Resist the ever-present urge to live in fear because fear is not of the same mind of Christ Jesus. By living out our trust, we are able to proclaim the Good News through our actions. We can make the choice to resist evil, injustice, and oppression in our daily activities. Take only what you need at the grocery store- do not allow your fear to cause you to take more than what you need. Let us heed the words of Paul in 2 Corinthians: “I do not mean that there should be relief for others and pressure on you, but it is a question of a fair balance between your present abundance and their need, so that their abundance may be for your need, in order that there may be a fair balance. As it is written, ‘The one who had much did not have too much, and the one who had little did not have too little.’”
Share with your neighbors as you are able. Help attend to the needs of the community where you can. Profess your faith openly through your actions. Can you spare some money to send to relief organizations? Are you eligible to donate blood? Do you sew? Look for opportunities that you can take your talents and gifts into the community (while maintaining a 6ft distance). Be as generous as you can, in whatever form that presents itself.
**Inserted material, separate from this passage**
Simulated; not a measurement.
{"formula": "C13H10I2N2O", "space_group": "C2/c", "property": "band gap", "method": {"name": "HSE06, without phonons or spin–orbit coupling, but for the values that name the coupling", "program": "dft", "known_error": "In our tests on crystals of molecules or rare-gas atoms, HSE06's gap was 2 to 4.6 eV narrower than our G₀W₀'s and 3.8 narrower than one measured band gap, though 0.3 above one edge of absorption."}, "notes": ["The change that spin–orbit coupling makes to the gap is from HSE06 made self-consistent with it.", "Coordinates of k are in the reciprocal axes of the conventional cell."], "structure": {"cell": {"a": 28.947, "b": 4.618, "c": 9.639, "beta": 92.48}, "sites": [["C", "4e", 0, 0.1451, 0.25], ["C", "8f", 0.066, 0.3244, 0.4913], ["C", "8f", 0.0713, 0.1036, 0.3945], ["C", "8f", 0.1042, 0.4343, 0.5656], ["C", "8f", 0.1152, -0.0098, 0.3753], ["C", "8f", 0.1478, 0.3194, 0.5446], ["C", "8f", 0.1535, 0.0967, 0.4502], ["H", "8f", 0.0337, 0.2324, 0.7985], ["H", "8f", 0.032, 0.4075, 0.5111], ["H", "8f", 0.0998, 0.3933, 0.1402], ["H", "8f", 0.1195, 0.1824, 0.801], ["H", "8f", 0.1874, 0.0071, 0.4336], ["O", "4e", 0, 0.4135, 0.25], ["N", "8f", 0.0333, 0.016, 0.8189], ["I", "8f", 0.2057, 0.4835, 0.658]], "relaxed_in": "r²SCAN+rVV10", "starting_structure": "a measured one from the Crystallography Open Database"}, "values": {"band_gap_eV": 4.18, "gap_type": "direct", "valence_top_at": "Γ", "conduction_bottom_at": "Γ", "least_direct_gap_eV": 4.18, "band_gap_with_spin_orbit_eV": 4.15, "least_direct_gap_with_spin_orbit_eV": 4.15}, "ground_state": {"method": "r²SCAN+rVV10", "program": "dft", "energy_above_hull_meV_per_atom": 269, "band_gap_eV": 3.45, "band_gap_with_spin_orbit_eV": 3.42, "magnetic_order": "none"}, "notes_on_the_results": {"notes": ["The valence bands are as high at a point near k = (0, 0.11, 0), to within 0.01 eV.", "The remaining notes are on the crystal's structure and ground state.", "Its volume ends 6% smaller than in the measured structure from which it began. The calculation leaves out thermal and zero-point expansion."]}, "run_times": {"this_property": ["HSE06 single point with band energies, 2 runs (56 atoms, 10 k-points): 22 s (bands at 1 k-point) and 30 s (bands at 7 k-points) on 16 vCPUs (AMD EPYC).", "HSE06+SOC single point with band energies (56 atoms, 10 k-points, bands at 1 k-point): 2.4 min on 32 vCPUs (Intel Xeon).", "Together these used 91 vCPU-minutes."]}}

I am so grateful to be under a shelter-in-place order here in Evanston, IL with people who have become another part of my community. We have established Facebook groups to check in on the needs of our community, not only physical needs such as toilet paper and groceries but the spiritual needs of a community who went from attending classes in person and seeing one another every day to being told not to return to campus this semester. This adjustment has been devastatingly hard but the grace and peace of our Lord Jesus Christ has given us not a spirit of fear but one of grace and caring, able to trust that all of our needs will be attended to and cared for.
Without the community I was baptized into and enveloped in through my home church of Mount Olivet and my seminary community of Garrett-Evangelical, I would not be able to weather this storm. Remember that we together can create a community of those who have the same mind as Christ Jesus and who choose to live out those vows that called us together. Remember your baptism and be thankful.